There’s 1,000s of great articles on the line that will give you plenty of detail on predictive modelling and the various models one can choose from so I’ll spare you those details.

In an attempt to show how well my models work I will explain one concept of predictive modelling, however. When doing any sort of predictive modelling, you generally split the data in to two halfs. You use one model to ‘train’ on (e.g., determine what the significant variables are and how it all works in predicting the outcome) and then you ‘test’ on the other data set (e.g., this is new data that the model hasn’t seen yet. If you run the model you developed in train on the new data, do you get the same results?).

What I’ve done is take all the data from 1995 to 2012, split it into a train and test group. I’ve also used data the 1990 to 1994 as an additional test group (to see if it works decades ago) and also used the data from 2013 to Present to see if it’s predicting the players, in the early going of their career, look like they’re heading to be stars and NHLers. Backwards and forwards, it all works.

Here’s a few examples, with the 1995 to 2012 data, that show how effective the models are:

First, the Forward NHLer Model. I’ve split the data (by highest probability) into 20 groups (ventiles). In each ventile, I’m looking at how many turned into NHLers. You can see that the top ventile is picking up ~80% NHLers, then ~70% NHLers, then ~40% NHLers, etc. So it’s doing exactly what you’d expect. At the top end, nearly every player is an NHLer and past the 10th ventile (50th percent) there’s very few NHLers.

Second, the Forward Star Model. In this case I’ve also split the data into ventiles, sorting them the same way. However, there’s so very few stars that emerge (~4% of all players drafted will turn into stars) so it doesn’t make sense to look at the data in the same way. Instead, in this case, I’m looking at the entire population of stars in each group. What percent of all stars does each ventile make up? If it’s working correctly, most should be in the top ventile.
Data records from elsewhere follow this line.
DFT results

Task: estimate the PBEsol result for orthorhombic As$_2$Si$_4$Ta$_3$ in #21.
Answer: theoretical bandgap energy 0.00 eV

Q: What does HSE06@PBE give for scheelite zirconium germanate?
A: The theoretical bandgap energy is 5.97 eV.

Q: What does WC give for YTaO4 in P-4m2?
A: The theoretical bandgap energy is 2.38 eV.
Measurements on YTaO4 (phase not stated) find an optical gap of 5.1 eV (undoped, absorption and luminescence spectra).

Task: estimate the r²SCANh result for trigonal GaInO$_6$Sc$_2$ in #164 (+1.5% uniaxial strain along [0001]).
Answer: theoretical bandgap energy 3.34 eV

Q: What does r2SCAN give for hexagonal Hf$_2$P in #189 (+3% biaxial strain in the (0001) plane)?
A: The theoretical bandgap energy is 0.00 eV.

Task: estimate the PBEsol result for trigonal Au$_4$Co$_5$Sn$_3$ in #156.
Answer: theoretical bandgap energy 0.00 eV

Q: What does HSE06 give for rhombohedral AsBrNaY in #160 (+2% biaxial strain in the (0001) plane)?
A: The theoretical bandgap energy is 2.87 eV.

Task: estimate the PBEsol result for SrCd2As2 in P-3m1 (+1.2% biaxial strain in the (0001) plane).
Answer: theoretical bandgap energy 0.15 eV

Q: What does GW (G0W0@PBE) give for thortveitite-type indium disilicate?
A: The theoretical bandgap energy is 5.00 eV.

Q: What does HSEsol give for orthorhombic Cu$_2$LiNaSe$_2$ in #71?
A: The theoretical bandgap energy is 1.85 eV.

Q: What does HSE06@PBE give for monoclinic Ge$_3$N$_8$Si$_3$ in #6 (+1.5% biaxial strain in the (001) plane, other dimensions held)?
A: The theoretical bandgap energy is 4.52 eV.

Task: estimate the WC result for an ultrathin sheet of Cd$_2$ClP (+2.4% uniaxial strain in its plane, at right angles to a shortest lattice vector, other dimensions held) (remark: doubtful: the gap is so narrow that the bands may be crossed or inverted).
Answer: theoretical bandgap energy 0.03 eV

Task: estimate the LAK result for monoclinic GeSi in #8.
Answer: theoretical bandgap energy 1.05 eV
As measured, Si0.5Ge0.5 (alloy, amorphous) has an optical gap of 1.43 eV (film, hydrogenated a-Si,Ge:H, about 50 at.% Ge, magnetron sputtered, Tauc plot).

Task: estimate the PBE0 result for orthorhombic CdO$_4$Sn$_2$Zn in #25.
Answer: theoretical bandgap energy 2.51 eV

Task: estimate the HSE06 result for orthorhombic TiSiO$_4$ (titanium orthosilicate) in #65.
Answer: theoretical bandgap energy 2.46 eV

Task: estimate the PBE result for monoclinic Ta$_2$O$_5$ (tantalum pentoxide) in #12 (-1.5% biaxial strain in the (001) plane).
Answer: theoretical bandgap energy 2.13 eV
In the lab, unstrained Ta2O5 (phase not stated) shows a band gap of 3.9 eV.

Q: What does PBEsol give for rhombohedral MgGeN$_2$ (magnesium germanium nitride) in #160 (at 15 GPa)?
A: The theoretical bandgap energy is 0.60 eV.
Experimentally, MgGeN2 (Pna21) has a band gap of 4.28 eV (film, optical transmittance).

Q: What does B3LYP give for trigonal CdS$_2$Zn in #156?
A: The theoretical bandgap energy is 2.74 eV.

Task: estimate the HSE06@PBE result for orthorhombic SiO$_2$ (silica) in #46.
Answer: theoretical bandgap energy 7.44 eV
As measured, SiO2 (P3221) has an optical gap of 9.65 eV (low-loss EELS onset).

Q: What does WC give for cubic AgCuInPd in #216?
A: The theoretical bandgap energy is 0.00 eV.

Q: What does HSE06@PBE give for γ-indium monoselenide in #160 (-2% uniaxial strain along [0001]) (remark: doubtful: a single step from semilocal orbitals may not be sound here)?
A: The theoretical bandgap energy is 0.64 eV.
Experimentally, unstrained InSe (γ, R3m) has a band gap of 1.25 eV (single crystal, 298 K, PL peak energy, exfoliated multilayer flake about 20 nm thick, photoluminescence).

Task: estimate the AM05 result for InAl2As3 in P3m1 (-2% biaxial strain in the (0001) plane).
Answer: theoretical bandgap energy 0.78 eV

Task: estimate the PBE+D3(BJ) result for β-lutetium borate (+2% biaxial strain in the (0001) plane).
Answer: theoretical bandgap energy 5.20 eV

Q: What does HSE06@PBE give for β-silicon nitride (+1.5% biaxial strain in the (0001) plane)?
A: The theoretical bandgap energy is 5.82 eV.
Measurements on unstrained Si3N4 (amorphous) find a band gap of 5.0 eV (stoichiometric).

Task: estimate the HSE06@PBE result for monoclinic Ga$_2$Te$_3$ (gallium(III) telluride) in #9 (remark: doubtful).
Answer: theoretical bandgap energy 1.35 eV
In the lab, Ga2Te3 (defect zincblende, F-43m) shows a band gap of 1.35 eV.

Task: estimate the LDA result for tetragonal MgSe$_2$Zn in #115.
Answer: theoretical bandgap energy 1.76 eV

Q: What does GW (G0W0@PBE) give for anatase hafnium oxide in #141?
A: The theoretical bandgap energy is 6.35 eV.
As measured, HfO2 (phase not stated) has a band gap of 5.8 eV (approximate).

Q: What does PW91 give for orthorhombic KLiO$_6$Ta$_2$ in #65?
A: The theoretical bandgap energy is 2.20 eV.

Task: estimate the HSE06@PBE result for InGa2P3 in R3 (at 4.5 GPa).
Answer: theoretical bandgap energy 1.82 eV

Task: estimate the r²SCAN+rVV10 result for hexagonal MoTe$_8$W$_3$ in #187 (-3% biaxial strain in the (0001) plane).
Answer: theoretical bandgap energy 0.71 eV

Q: What does PBE give for rhombohedral C$_2$TaW in #166 (+1.6% uniaxial strain along [1-100])?
A: The theoretical bandgap energy is 0.00 eV.

Task: estimate the TPSS result for tetragonal AlCuPt$_2$ in #123 (+3% uniaxial strain along [110]).
Answer: theoretical bandgap energy 0.00 eV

Li2BrI (R3m, rhombohedral) was studied in PBEsol (remark: without LO-TO splitting), where its highest Γ-point phonon frequency equals 353 cm-1.

Co2Zn3O5 (P-1, triclinic) was studied in PBE+U, where its a-axis length equals 4.327 Å, its lattice parameter b equals 5.274 Å and its c equals 5.283 Å.

Within r2SCAN, SnSiO4 (Cmmm, orthorhombic) (+4.5% [001]/[010] shear strain) is found to have a mean nearest-neighbour (NN) spacing of 1.821 Å, a shortest Sn–neighbor distance in the first coordination shell of 2.013 Å and a maximum distance from Sn to its first-shell neighbors of 2.070 Å.

Within optB88-vdW, Al4PAs3 (P-43m, cubic) is found to have a frequency of the lowest Γ-point optical mode (negative values denote imaginary frequencies) of 104.0 cm-1.

Within PBE+D3(BJ), MoCrO6 (Pm, monoclinic) is found to have a frequency of the lowest Γ-point optical mode (negative values denote imaginary frequencies) of 69.87 cm-1.

Within SCAN, Sr4Nb2O9 (P-3m1, trigonal) (remark: doubtful: it includes the strain energy of another functional's geometry) is found to have a formation energy of -3.20 eV atom⁻¹.

WTeMo2O12 (I4mm, tetragonal) was studied in PBE, where its a-axis length equals 7.606 Å, its c equals 7.769 Å, its ρ_calc equals 5.137 g/cc, its mean nearest-neighbour (NN) spacing equals 1.864 Å, its shortest Te–neighbor distance in the first coordination shell equals 1.915 Å and its maximum distance from Te to its first-shell neighbors equals 1.965 Å.

Within PBE+D3(BJ), AuBr (Fm-3m, cubic) is found to have an average DOS within approximately ±0.2 eV of the Fermi level of 0.399 states/eV per atom and an avg. Fermi velocity vF of 4.555 10⁵ m/s.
The point defect Ag_{Rh} in intermetallic LaRhSn2 in R-3m (site fraction 1/8) was studied in MS1, where its electronic DOS in a window of about ±0.4 eV centered on the Fermi energy equals 0.478 states/eV per atom.

Within DFT (r2SCAN), the neutral point defect S_{Sn} in a sheet of HfSnSSe3 (relative to the pure elements, supercell of 24 atoms) is found to have a ΔEf of 2.46 eV.

A (110) film of intermetallic SrCa4Mg (thickness ≈ 8 Å, indices referred to the ordered cell, Cd substituted for the outermost Ca) was studied in DFT-PBEsol, where its electronic DOS in a window of about ±0.2 eV centered on the Fermi energy equals 0.890 states/eV per atom.

Within MS-B86bl, an intermetallic TiMnRuAl(110) slab in F-43m (d_slab = 8.4 Å) (remark: doubtful) is found to have an electronic DOS in a window of about ±0.2 eV centered on the Fermi energy of 0.625 states/eV per atom, a near-EF spin polarization of -33.83 % and a largest on-site spin moment of 3.675 μB.

Within DFT (LDA), the point defect W_{Sb} in Sb2Se2Te in R-3m (site fraction 1/14) is found to have a total spin magnetic moment of the cell of 2.937 μB and a largest on-site spin moment of 1.414 μB.

A (10-10) film of copper diselenide (roughly 10 Å in thickness, outermost Se sites occupied by S) was studied in hybrid DFT (HSE06), where its work function equals 5.54 eV.

Within rVV10, Ni substituting for Se (site 2 of 3) in ZrSe3 in P21/m (1 in 24) is found to have an electronic DOS in a window of about ±0.4 eV centered on the Fermi energy of 0.205 states/eV per atom.

Within DFT-PBEsol, a BaPtTeO6(11-20) slab in P312 (d_slab = 10.5 Å) (remark: doubtful: the cells may differ in a second way, such as a distortion that only some of them made, so their differences needn't come from the stated change) is found to have an EA of 4.95 eV.

Within hybrid DFT (HSE06), an intermetallic Sc3NiZn2(101) slab in P4/mmm (d_slab = 12.3 Å) (remark: doubtful: it includes the strain energy of another functional's geometry) is found to have a surface energy of 1.50 J/m².

The neutral point defect Al_{B} (site 2 of 2) in AlB4N5 in Imm2 (relative to the pure elements, supercell of 50 atoms) was studied in mBEEF (remark: doubtful: it includes the strain energy of another functional's geometry), where its ΔEf equals 1.06 eV.

an intermetallic Mg5TiIr6(001) slab in Immm (d_slab = 6.5 Å) was studied in r²SCAN+D3(BJ), where its electronic DOS in a window of about ±0.2 eV centered on the Fermi energy equals 0.725 states/eV per atom.

Zr3S5Te in P31m was studied in HISS, where its computed direct band gap equals 2.127 eV.

The (10-11) surface of Ir2Cu3 in R-3m (4.6 Å film) was studied in DFT (r2SCAN), where its electronic DOS in a window of about ±0.2 eV centered on the Fermi energy equals 1.006 states/eV per atom.

The (010) surface of barium molybdenum oxide Ba3MoO6 in C2/m (d_slab = 12.1 Å) was studied in HISS (remark: doubtful: the cells may differ in a second way, such as a distortion that only some of them made, so their differences needn't come from the stated change), where its ionization energy equals 5.98 eV.

Within TASK, a sheet of lead zinc telluride PbZnTe2 in P3m1 (2L) is found to have a conduction-band effective mass of 0.14 mₑ.

intermetallic Ru2NiCu in P4/mmm was studied in hybrid DFT (HSE06), where its computed bandgap energy equals 0.00 eV.

Ba2Sr4N3H3 in C2/m was studied in WC (remark: doubtful: it includes the strain energy of another functional's geometry), where its Ba2NH–Sr2NH mixing energy (P-3m1 endmembers as reference) equals 3.604 meV per atom.

Within hybrid DFT (HSE06), an intermetallic MgNi5(100) slab in Cmmm (d_slab = 10.7 Å) (remark: doubtful: the run may have ended in a false, metastable or unconverged electronic or spin state) is found to have a magnetic moment of 0.65 μB per atom.

Cd4ZnSTe2Se2 in C2 was studied in DFT-PBEsol, where its conduction-band effective mass equals 0.06 mₑ.

Pb6Se5Te in P-3m1 was studied in DFT (r2SCAN), where its a equals 4.414 angstrom and its lattice parameter c equals 21.60 angstrom.

The point defect Sn_{Sb} (site 2 of 5) in BiSb5S2Te7 in P1 (site fraction 1/10) was studied in SevenNet-0+D3(BJ) (machine-learned potential), where its substitution energy E_sub equals -0.38 eV.

an intermetallic RhCu3Al6(11-20) slab in P3m1 (d_slab = 4.1 Å) was studied in hybrid DFT (HSE06), where its computed bandgap energy equals 0.00 eV.

Within BLYP, the point defect Pt_{Mn} in magnesium manganite in Fddd (site fraction 1/8) is found to have a computed maximum bandgap in the neighbourhood of the Fermi energy of 0.356 eV and a computed E_gap (HOMO-LUMO) of 0.356 eV.

Within hybrid DFT (HSE06), an intermetallic Hf4RuRh3(100) slab in I4/mmm (d_slab = 4.5 Å) is found to have a computed bandgap energy of 0.00 eV.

Zn₂GaAl₃O₈ in No. 8, +1% [010] uniaxial strain; GGA-PBEsol (remark: doubtful); hole mass (harmonic mean over directions) 1.486 m_e
LaScO₃ (lanthanum scandium oxide) in No. 156, at a pressure of 8 GPa; revPBE (remark: doubtful); hole mass (harmonic mean over directions) 2.059 m_e
InAlPAs in Pmm2, -2% uniaxial strain along [100]; PBEsol+D3(BJ); hole mass (harmonic mean over directions) 0.178 m_e
CdZnTe₂ in No. 160, +2% biaxial strain in (0001), no Poisson relaxation; PBE+rVV10L; hole mass (harmonic mean over directions) 0.161 m_e
Li₃N (trilithium nitride) in No. 191, (0001)-plane biaxial strain: -0.5%; r²SCAN; hole mass (harmonic mean over directions) 1.401 m_e; energy relative to the unstrained cell 0.626 meV/atom; mean in-plane stress, positive in tension -0.984 GPa
Sn₃Pb₃SeS₂Te₃ in No. 8; GLLB-SC; hole mass (harmonic mean over directions) 0.134 m_e
K2SnF6 in P-3; r²SCAN (remark: doubtful); hole mass (harmonic mean over directions) 6.544 m_e
KBiO2 in R-3m; rev-vdW-DF2; hole mass (harmonic mean over directions) 2.116 m_e
Na6STeCl2 in C2; GGA-PBE; hole mass (harmonic mean over directions) 1.317 m_e
Sr₄PtO₆ in No. 167, +2% [1-100] uniaxial strain; GGA-PBEsol (remark: doubtful); hole mass (harmonic mean over directions) 2.931 m_e
BiTaC₂ in No. 160; r2SCAN+rVV10 (remark: doubtful); hole mass (harmonic mean over directions) 0.554 m_e
InSc₂AlN₄ in No. 115, -2.25% uniaxial deformation along [100], cell otherwise fixed; GGA-PBE; hole mass (harmonic mean over directions) 1.069 m_e; energy relative to the unstrained cell 5.723 meV/atom; uniaxial stress, positive in tension -5.746 GPa
TiSiC₂ in No. 156, (11-20)-plane biaxial strain: -1.5%; GGA-PBEsol; hole mass (harmonic mean over directions) 0.615 m_e; energy relative to the unstrained cell 6.489 meV/atom; mean in-plane stress, positive in tension -5.500 GPa
Ge₂SSe, two-dimensional structure; r²SCAN; hole mass (harmonic mean over directions) 0.115 m_e
Zn3SSe2 in Cmc21, -3% biaxial strain in the (100) plane; GGA-PBE; hole mass (harmonic mean over directions) 0.360 m_e
Ca₅As₃H in No. 193, (0001)-plane biaxial strain: +2%; GLLB-SC; hole mass (harmonic mean over directions) 0.281 m_e
W₄SSe₆Te in No. 8, (100)-plane biaxial strain: -0.75%; r2SCAN+D3(BJ); hole mass (harmonic mean over directions) 0.941 m_e; energy relative to the unstrained cell 1.796 meV/atom; mean in-plane stress, positive in tension -1.798 GPa
Zn4Te2SSe in P1; GGA-PBEsol; hole mass (harmonic mean over directions) 0.210 m_e; energy relative to the Amm2 order -2.063 meV/atom
8H-SiC in P63mc, -1.5% biaxial strain in the (0001) plane; GFN1-xTB (tight binding); hole mass (harmonic mean over directions) 1.026 m_e; energy relative to the unstrained cell 8.008 meV/atom; mean in-plane stress, positive in tension -7.756 GPa [experiment: unstrained SiC (phase not stated): hole mass = 1 m_e (mean value)]
α-Si3N4 in P31c, +2.4% uniaxial strain along [11-20]; GGA-PBE (remark: doubtful); hole mass (harmonic mean over directions) 1.382 m_e
rhombohedral lithium metaniobate in No. 161, -1.2% [0001] uniaxial strain; GGA-PBE; hole mass (harmonic mean over directions) 1.991 m_e; energy relative to the unstrained cell 1.032 meV/atom; uniaxial stress, positive in tension -2.262 GPa
Pb2Zn2S3Se in P3m1, on the lattice of Cd2Zn2S3Se; AM05+U; hole mass (harmonic mean over directions) 1.003 m_e
BiSbO₄ (bismuth antimonate) in No. 65, +1.6% biaxial strain in (001), no Poisson relaxation; GGA-PBEsol; hole mass (harmonic mean over directions) 0.693 m_e; energy relative to the unstrained cell 6.834 meV/atom; mean in-plane stress, positive in tension 5.005 GPa
LiBiV4O12 in P-1; LDA+U; hole mass (harmonic mean over directions) 0.866 m_e
AlSe, sheet, -0.75% uniaxial strain along a shortest lattice vector; PBEsol+D3(BJ); hole mass (harmonic mean over directions) 0.823 m_e; energy relative to the unstrained cell 0.421 meV/atom; uniaxial stress, positive in tension -0.353 N/m
WMoTe₄ in No. 187; LDA+SOC; hole mass (harmonic mean over directions) 0.401 m_e
IrHf2TaO8 in Cmm2; LDA; hole mass (harmonic mean over directions) 1.520 m_e
Sr2AlSbO6 in Fm-3m; PBE+D4 (remark: doubtful); hole mass (harmonic mean over directions) 0.943 m_e
ScAlO₃ (scandium orthoaluminate) in No. 140; GGA-PBE (remark: doubtful); hole mass (harmonic mean over directions) 1.109 m_e
LiBiTi₂O₆ in No. 146, +2% biaxial strain in (0001), no Poisson relaxation; r2SCAN+SOC; hole mass (harmonic mean over directions) 2.973 m_e; energy relative to the unstrained cell 7.871 meV/atom; mean in-plane stress, positive in tension 5.237 GPa
HfZrS₄, two-dimensional structure, biaxial strain ε_∥ = +6%; GGA-PBEsol (remark: doubtful); hole mass (harmonic mean over directions) 1.076 m_e
ZrGeO₄ (zirconium orthogermanate) in No. 119, at a pressure of 4 GPa; r²SCAN; hole mass (harmonic mean over directions) 4.800 m_e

[r2SCAN] Cs2Pa3OsO12 (R-3m): transport spin polarisation = 100 %
[r2SCAN+rVV10] K3Ce3PuS8 (R-3m): transport spin polarisation = 100 %
[r2SCAN+rVV10] PuICl (P3m1): transport spin polarisation = 100 %
[r2SCAN+rVV10] CsInNpSe3 (P21/m): transport spin polarisation = 34 %
[r2SCAN+rVV10] KEuAg2Te4 (P4mm): transport spin polarisation = -48 %
[r2SCAN+U] Ba3Ti2O6 (I4/mmm): transport spin polarisation = 42 %
[r2SCAN+U+rVV10] Cs2RbCr2Cl7 (I4/mmm): transport spin polarisation = 100 %
[r2SCAN] Sr2MnPaS6 (P21/c): transport spin polarisation = 100 %
[r2SCAN+U+rVV10] KTl3Mn2Cl9 (P-3m1): transport spin polarisation = 100 %
[r2SCAN+rVV10] K3YbAt6 (C2): transport spin polarisation = 47 %
[r2SCAN] Ag2ScF6 (Pnnm): transport spin polarisation = -100 %
[r2SCAN+U+rVV10] Cs2NaNiBr6 (P-3m1): transport spin polarisation = 100 %
[r2SCAN+U] Cu2V6O15 (P-1): transport spin polarisation = 100 %
[r2SCAN] V7S8 (P-1): transport spin polarisation = 50 %
[r2SCAN] layered perovskite Sr2IrO4: transport spin polarisation = -99 %
[r2SCAN] Eu2RhH7 (C2/c): transport spin polarisation = 100 %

{"formula": "Cu2BeSiSe4", "sg": "I-42m", "case": "(101) surface", "xc": "DFT-r2SCAN", "surface energy [J/m²]": 0.4}
{"formula": "(1 1 0)-oriented CoFe4SiB2 surface", "sg": "I4/mcm", "xc": "DFT-r2SCAN", "surface energy [J/m²]": 2.3}
{"formula": "Ta2Pt3S8", "sg": "Pbam", "case": "(110) surface", "xc": "r2SCAN+rVV10", "surface energy [J/m²]": 0.4}
{"formula": "(3 2 1)-oriented Nd2SrSe4 surface", "sg": "I-42d", "xc": "r2SCAN+rVV10", "surface energy [J/m²]": 0.8}
{"formula": "(1 0 0)-oriented Bi3LaTe6 surface", "sg": "P21/m", "xc": "r2SCAN+rVV10", "surface energy [J/m²]": 0.4}
{"formula": "(21-30)-oriented Au3La surface", "sg": "P63/mmc", "xc": "DFT-r2SCAN", "surface energy [J/m²]": 0.8}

We can see that the top 5 percent of all scores pick up on ~60% of all stars, the next ventile picks up another ~20%. The next ventile another ~10%. The model is picking up 90% of all stars in the top 15 percent of the data. The ones it isn’t picking up on are one-off outliers that almost come out of nowhere and become stars (e.g., Blake Wheeler, Brad Marchand and Mikko Koivu).

In nearly every case, if a forward is going to be a star in the NHL, they better be in the top 15 percent in this model after their D+3 season or there’s very little chance they’re going to become a star! We see similar results for defenseman.

It’s important to note that in this particular model knows nothing about where the player was drafted. Bringing in the position or round that the player is drafted improves the model (i.e., picks up on more NHLers and Stars in the top ventile) as 1st rounders are much more likely to make the NHL than 2nd rounders, 3rd rounders, etc. This is due to 1st rounders tend to be more talented overall (hence why consensus rankings often have many of the same players ranked in the 1st round). But also 1st rounders get much more opportunity to make the NHL. You can be wrong about a late round pick, they’re not expected to make it. 1st rounders are expected to.

I hope this brief look behind the curtains of the models provides you with the confidence and knowledge that the probabilities in the NHLe Player Comparison Tool are highly reliable and accurate.